A simpler version without nested and anonymous functions:

function main
% To get the temperature by interpolation:

t_in = [0, 5, 10, 15, 20, 25, 30, 35, 50, 75, 100];  % Time

T_in = [10, 4, 2, 15, 15, 2, 10, 2, 2, 15, 10];      % Temperature

dt   = 0.1; %stepsize

n    = t_in(end) / dt + 1; %DataPoints

t = zeros(1, n+1);  % Pre-allocate the output

N = zeros(2, n+1);
% Intial conditions

t(1)   = 0;
N(:,1) = [100; 0];  %intial cell numbers，N1=1000和N2=0

%RK4 update loop

for k = 1:n
    % Obtain the current temperature:

    % This assumes a fixed temperature during the calculation of a step!!!
    T = interp1(t_in, T_in, k);  % T at ti0,1,2..n
       
    t(k+1)   = t(k) + dt;
    k1       = fcn(t(k),        N(:,k),           T);
    k2       = fcn(t(k) + dt/2, N(:,k) + k1*dt/2, T);
    k3       = fcn(t(k) + dt/2, N(:,k) + k2*dt/2, T);
    k4       = fcn(t(k) + dt,   N(:,k) + k3*dt,   T);
    N(:,k+1) = N(:,k) + dt / 6 * (k1 + 2*k2 + 2*k3 + k4);
end
y = log(sum(N, 1)) / 2.303; %N = N1+N2,transfe to log10

%plot the solution

plot(t,y)
xlablel('Time')     % Not: xlablel(Time)

ylablel('Number')   % Not: ylablel(Number)  Quotes are required

end
function dN = fcn(t, N, T)
% parameters

k     = 3.76e-3;
gamma = 1.0;
a     = 8.86e-2;
Tmin  = 8.91;
Ymax  = 8.86; %log10(Nmax)

Nmax  = 10^Ymax;
if T <= Tmin
   umax = k * (T - Tmin);
   m    = 1;
else
   umax = a^2 * (T - Tmin) ^ 1.5;
   m     = 0;
end
dN = [-gamma * umax * N(1); ...
       gamma * umax * N(1) * m + umax * N(2) * (1 - m * (N(1) + N(2)) / Nmax)];
end

This approach uses a fixed temperature at each step of the solver.
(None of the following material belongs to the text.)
+2 lies 1.05 eV higher and +1 lies 0.58 eV higher. No negative state was found to be stable in the gap.", "Counting from the valence-band top, the study from r²SCAN's energies, in HSE06's gap of 5.5 eV, has (+3/+1) unsettled at 0.58 eV; (+1/0) at 1.01 eV. That puts (+1/0) 4.47 eV below HSE06's conduction-band bottom. That study's energy at a charge of +1 isn't plain r²SCAN's, whose self-interaction tends to spread a carrier. The trapped hole's energy is taken from its orbital, as calculated in the same structure without that carrier. Not all of that study's levels are settled.", "At a charge of 0, it has 4 O at 1.92 Å, where Ge had 4 O at 1.70 Å. At a charge of +4, with two unpaired electrons and 98% of the atoms' spin on two O, it has 4 O at 1.86 to 2.26 Å, where Ge had 4 O at 1.70 Å (of which 2 O are now 2.60 to 3.21 Å away), and lies 2.1 Å off the site, and one O atom has moved 1.5 Å off its site, and two O have formed a bond of 1.17 Å.", "The defect's own relaxation in DD-RSH-CAM gained 3.59 eV at +4, 0.83 eV at +3, 0.59 eV at +2, 0.21 eV at +1 and 0.08 eV at 0. With self-interaction taken out, the study in r²SCAN traps a hole 1.01 eV from the valence-band top, at a charge of +1. Methods can differ by half an eV or more on such a carrier, even on one structure.", "Where Hf has a partly filled d or f shell, its levels are less sure, since its starting structures and spins come from semilocal functionals, and a hybrid too can misplace such a shell.", "In our tests on nine oxides of Zn, Cd or main-group metals, DD-RSH-CAM's gap was always wider than the measured one, by 0.7 eV on average. So this gap may be too wide, and levels may lie nearer one edge or both than is given.", "Each charge's spin was chosen at a k-point that splits degenerate levels, and in PBEsol unless another came close there, so a higher one may be the true one.", "At a charge of +4 it has moved so far that it is really an interstitial beside a vacancy."]}, "run_times": ["HSE06 single point, with a search for lower states, in our DFT code (72 atoms): 205 s on 8 vCPUs (AMD EPYC).", "HSE06 relaxation, with a search for lower states, in our DFT code, 9 runs (72 atoms): 194 to 6,633 s each on 8 vCPUs (AMD EPYC, Intel Xeon).", "HSE06 band edges of the host in our DFT code (9 atoms): 13 s on 16 vCPUs (AMD EPYC).", "DD-RSH-CAM single point, with a search for lower states, in our DFT code (72 atoms): 363 s on 8 vCPUs (AMD EPYC).", "DD-RSH-CAM relaxation, with a search for lower states, in our DFT code, 9 runs (72 atoms): 320 to 6,945 s each on 8 vCPUs (AMD EPYC, Intel Xeon).", "DD-RSH-CAM band edges of the host in our DFT code (9 atoms): 24 s on 16 vCPUs (AMD EPYC).", "HSE06 single point of a reference in our DFT code, 2 runs (2 atoms): 20 to 61 s each on 8 vCPUs (AMD EPYC).", "r²SCAN single point, with a search for lower states, in our DFT code, 4 runs (72 atoms): 37 to 101 s each on 8 vCPUs (AMD EPYC, Intel Xeon).", "r²SCAN single point of a reference in our DFT code, 2 runs (2 atoms): 4 to 7 s each on 8 vCPUs (AMD EPYC)."]}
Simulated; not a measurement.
{"series": "dissociative adsorption, as the reaction changes (crystal: Ge; face: (001)-2×1; cover of the other sites: none; strain: strained by +1.5% in its plane; at the two atoms of one dimer (bare Ge and bare Ge))", "what_changes": "the reaction", "about": "These values are gathered from the members' own records, and the series may have further members that aren't given here. A pair of members is compared in the methods that have both. The methods disagree on it if two put it in opposite orders, each by more than any stated margin, and it's otherwise too close to tell if one is within that margin. Signs are counted likewise. A percentage is null where the mean size is within the margin. Agreement between methods doesn't show that they're right.", "quantities": [{"quantity": "the barrier from the lowest earlier minimum on the surface to the saddle, in eV", "methods_and_checks": ["Plane-wave PAW DFT on slabs in the DFT code, with no zero-point terms. A learned potential proposed the structures, r²SCAN+rVV10 converged them, and any other method is a single point on those. This sort of step missed our check against measurements. Against 5 measured activation energies of hydrides' and HCl's sticking on Si(001) and Ge(001), with zero-point terms added and the lowest of our mechanisms for each, r²SCAN+rVV10 was off by 0.35 eV on average (132% of their mean size), and too low in each. On the same structures the error was 0.32 eV (121%) in HSE06-D3(BJ), 0.25 eV (94%) in rev-vdW-DF2, 0.24 eV (88%) in RPBE. Of 4 differences over 0.3 eV between those cases, r²SCAN+rVV10 had the right sign in 4, and was off by 0.14 eV (30%) on average. An apparent activation energy of sticking is only a rough measure of the saddle's energy from the gas. RPBE has no dispersion term, so can put a state that dispersion binds, as it does a large adsorbed molecule, far too high. The methods' agreement is therefore also counted without it."], "members": [{"member": "AsH₃(g) → AsH₂* + H*", "r²SCAN+rVV10": 0.67, "HSE06-D3(BJ)": 0.76, "rev-vdW-DF2": 0.7, "RPBE": 0.69}, {"member": "BH₃(g) → BH₂* + H*", "note": "Its own record lists a doubt.", "r²SCAN+rVV10": 0.14, "HSE06-D3(BJ)": 0.15, "rev-vdW-DF2": 0.18, "RPBE": 0.19}, {"member": "GeH₄(g) → GeH₃* + H*", "r²SCAN+rVV10": 0.58, "HSE06-D3(BJ)": 0.68, "rev-vdW-DF2": 0.63, "RPBE": 0.51}, {"member": "PH₃(g) → PH₂* + H*", "r²SCAN+rVV10": 0.82, "HSE06-D3(BJ)": 0.93, "rev-vdW-DF2": 0.86, "RPBE": 0.84}, {"member": "SiH₂Cl₂(g) → SiHCl₂* + H*", "r²SCAN+rVV10": 0.44, "HSE06-D3(BJ)": 0.58, "rev-vdW-DF2": 0.51, "RPBE": 0.29}, {"member": "SiH₃CH₃(g) → SiH₂CH₃* + H*", "r²SCAN+rVV10": 0.58, "HSE06-D3(BJ)": 0.7, "rev-vdW-DF2": 0.67, "RPBE": 0.48}, {"member": "SiH₄(g) → SiH₃* + H*", "r²SCAN+rVV10": 0.53, "HSE06-D3(BJ)": 0.64, "rev-vdW-DF2": 0.64, "RPBE": 0.51}, {"member": "Si₂H₆(g) → Si₂H₅* + H*", "r²SCAN+rVV10": 0.46, "HSE06-D3(BJ)": 0.6, "rev-vdW-DF2": 0.55, "RPBE": 0.3}], "agreement": {"margin": 0.03, "all methods but RPBE": {"on_each_member's_sign": {"agree": 8, "disagree": 0}, "on_each_pair's_order": {"agree": 23, "disagree": 0, "too_close_to_tell": 5}}, "all methods": {"on_each_member's_sign": {"agree": 8, "disagree": 0}, "on_each_pair's_order": {"agree": 23, "disagree": 0, "too_close_to_tell": 5}}, "HSE06-D3(BJ) against r²SCAN+rVV10": {"on_each_member's_sign": {"agree": 8, "disagree": 0}, "on_each_pair's_order": {"agree": 26, "disagree": 0, "too_close_to_tell": 2}, "mean_difference": 0.103, "mean_absolute_difference_as_percent_of_the_mean_size": 19.4, "mean_absolute_difference_in_changes_between_members_as_percent_of_their_mean_size": 19.3}, "rev-vdW-DF2 against r²SCAN+rVV10": {"on_each_member's_sign": {"agree": 8, "disagree": 0}, "on_each_pair's_order": {"agree": 23, "disagree": 0, "too_close_to_tell": 5}, "mean_difference": 0.065, "mean_absolute_difference_as_percent_of_the_mean_size": 12.3, "mean_absolute_difference_in_changes_between_members_as_percent_of_their_mean_size": 15.5}, "RPBE against r²SCAN+rVV10": {"on_each_member's_sign": {"agree": 8, "disagree": 0}, "on_each_pair's_order": {"agree": 24, "disagree": 0, "too_close_to_tell": 4}, "mean_difference": -0.0513, "mean_absolute_difference_as_percent_of_the_mean_size": 14.0, "mean_absolute_difference_in_changes_between_members_as_percent_of_their_mean_size": 43.2}}}, {"quantity": "the largest rise on the whole way from the reactants to the products, any desorption included, in eV", "methods_and_checks": ["Plane-wave PAW DFT on slabs in the DFT code, with no zero-point terms. A learned potential proposed the structures, r²SCAN+rVV10 converged them, and any other method is a single point on those. This sort of step missed our check against measurements. Against 5 measured activation energies of hydrides' and HCl's sticking on Si(001) and Ge(001), with zero-point terms added and the lowest of our mechanisms for each, r²SCAN+rVV10 was off by 0.35 eV on average (132% of their mean size), and too low in each. On the same structures the error was 0.32 eV (121%) in HSE06-D3(BJ), 0.25 eV (94%) in rev-vdW-DF2, 0.24 eV (88%) in RPBE. Of 4 differences over 0.3 eV between those cases, r²SCAN+rVV10 had the right sign in 4, and was off by 0.14 eV (30%) on average. An apparent activation energy of sticking is only a rough measure of the saddle's energy from the gas. RPBE has no dispersion term, so can put a state that dispersion binds, as it does a large adsorbed molecule, far too high. The methods' agreement is therefore also counted without it."], "members": [{"member": "AsH₃(g) → AsH₂* + H*", "r²SCAN+rVV10": 0.67, "HSE06-D3(BJ)": 0.76, "rev-vdW-DF2": 0.7, "RPBE": 0.69}, {"member": "BH₃(g) → BH₂* + H*", "note": "Its own record lists a doubt.", "r²SCAN+rVV10": 0.14, "HSE06-D3(BJ)": 0.15, "rev-vdW-DF2": 0.18, "RPBE": 0.19}, {"member": "GeH₄(g) → GeH₃* + H*", "r²SCAN+rVV10": 0.58, "HSE06-D3(BJ)": 0.68, "rev-vdW-DF2": 0.63, "RPBE": 0.69}, {"member": "PH₃(g) → PH₂* + H*", "r²SCAN+rVV10": 0.82, "HSE06-D3(BJ)": 0.93, "rev-vdW-DF2": 0.86, "RPBE": 0.84}, {"member": "SiH₂Cl₂(g) → SiHCl₂* + H*", "r²SCAN+rVV10": 0.44, "HSE06-D3(BJ)": 0.58, "rev-vdW-DF2": 0.51, "RPBE": 0.68}, {"member": "SiH₃CH₃(g) → SiH₂CH₃* + H*", "r²SCAN+rVV10": 0.58, "HSE06-D3(BJ)": 0.7, "rev-vdW-DF2": 0.67, "RPBE": 0.73}, {"member": "SiH₄(g) → SiH₃* + H*", "r²SCAN+rVV10": 0.53, "HSE06-D3(BJ)": 0.64, "rev-vdW-DF2": 0.64, "RPBE": 0.7}, {"member": "Si₂H₆(g) → Si₂H₅* + H*", "r²SCAN+rVV10": 0.46, "HSE06-D3(BJ)": 0.6, "rev-vdW-DF2": 0.55, "RPBE": 0.67}], "agreement": {"margin": 0.03, "all methods but RPBE": {"on_each_member's_sign": {"agree": 8, "disagree": 0}, "on_each_pair's_order": {"agree": 23, "disagree": 0, "too_close_to_tell": 5}}, "all methods": {"on_each_member's_sign": {"agree": 8, "disagree": 0}, "on_each_pair's_order": {"agree": 15, "disagree": 1, "too_close_to_tell": 12}}, "HSE06-D3(BJ) against r²SCAN+rVV10": {"on_each_member's_sign": {"agree": 8, "disagree": 0}, "on_each_pair's_order": {"agree": 26, "disagree": 0, "too_close_to_tell": 2}, "mean_difference": 0.103, "mean_absolute_difference_as_percent_of_the_mean_size": 19.4, "mean_absolute_difference_in_changes_between_members_as_percent_of_their_mean_size": 19.3}, "rev-vdW-DF2 against r²SCAN+rVV10": {"on_each_member's_sign": {"agree": 8, "disagree": 0}, "on_each_pair's_order": {"agree": 23, "disagree": 0, "too_close_to_tell": 5}, "mean_difference": 0.065, "mean_absolute_difference_as_percent_of_the_mean_size": 12.3, "mean_absolute_difference_in_changes_between_members_as_percent_of_their_mean_size": 15.5}, "RPBE against r²SCAN+rVV10": {"on_each_member's_sign": {"agree": 8, "disagree": 0}, "on_each_pair's_order": {"agree": 15, "disagree": 1, "too_close_to_tell": 12}, "mean_difference": 0.121,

You can move the interpolation into the function to be integrated also, to consider the time points exactly, when the temperature is changed immediately:

function main
% To get the temperature by interpolation:
t_in = [0, 5, 10, 15, 20, 25, 30, 35, 50, 75, 100];  % Time
T_in = [10, 4, 2, 15, 15, 2, 10, 2, 2, 15, 10];      % Temperature
dt   = 0.1; %stepsize
n    = t_in(end) / dt + 1; %DataPoints
t_in_k = t_in * dt;
t = zeros(1, n+1);  % Pre-allocate the output
N = zeros(2, n+1);
% Intial conditions
t(1)   = 0;
N(:,1) = [100; 0];  %intial cell numbers，N1=1000和N2=0
%RK4 update loop
for k = 1:n     
    t(k+1)   = t(k) + dt;
    k1       = fcn(t(k),        N(:,k),           t_in_k, T_in);
    k2       = fcn(t(k) + dt/2, N(:,k) + k1*dt/2, t_in_k, T_in);
    k3       = fcn(t(k) + dt/2, N(:,k) + k2*dt/2, t_in_k, T_in);
    k4       = fcn(t(k) + dt,   N(:,k) + k3*dt,   t_in_k, T_in);
    N(:,k+1) = N(:,k) + dt / 6 * (k1 + 2*k2 + 2*k3 + k4);
end
y = log(sum(N, 1)) / 2.303; %N = N1+N2,transfe to log10
%plot the solution
plot(t,y)
xlablel('Time')     % Not: xlablel(Time)
ylablel('Number')   % Not: ylablel(Number)  Quotes are required
end
function dN = fcn(t, N, t_in_k, T_in)
% parameters
k     = 3.76e-3;
gamma = 1.0;
a     = 8.86e-2;
Tmin  = 8.91;
Ymax  = 8.86; %log10(Nmax)
Nmax  = 10^Ymax;
% Obtain the current temperature:
T = interp1(t_in_k, T_in, t);
if T <= Tmin
   umax = k * (T - Tmin);
   m    = 1;
else
   umax = a^2 * (T - Tmin) ^ 1.5;
   m     = 0;
end
dN = [-gamma * umax * N(1); ...
       gamma * umax * N(1) * m + umax * N(2) * (1 - m * (N(1) + N(2)) / Nmax)];
end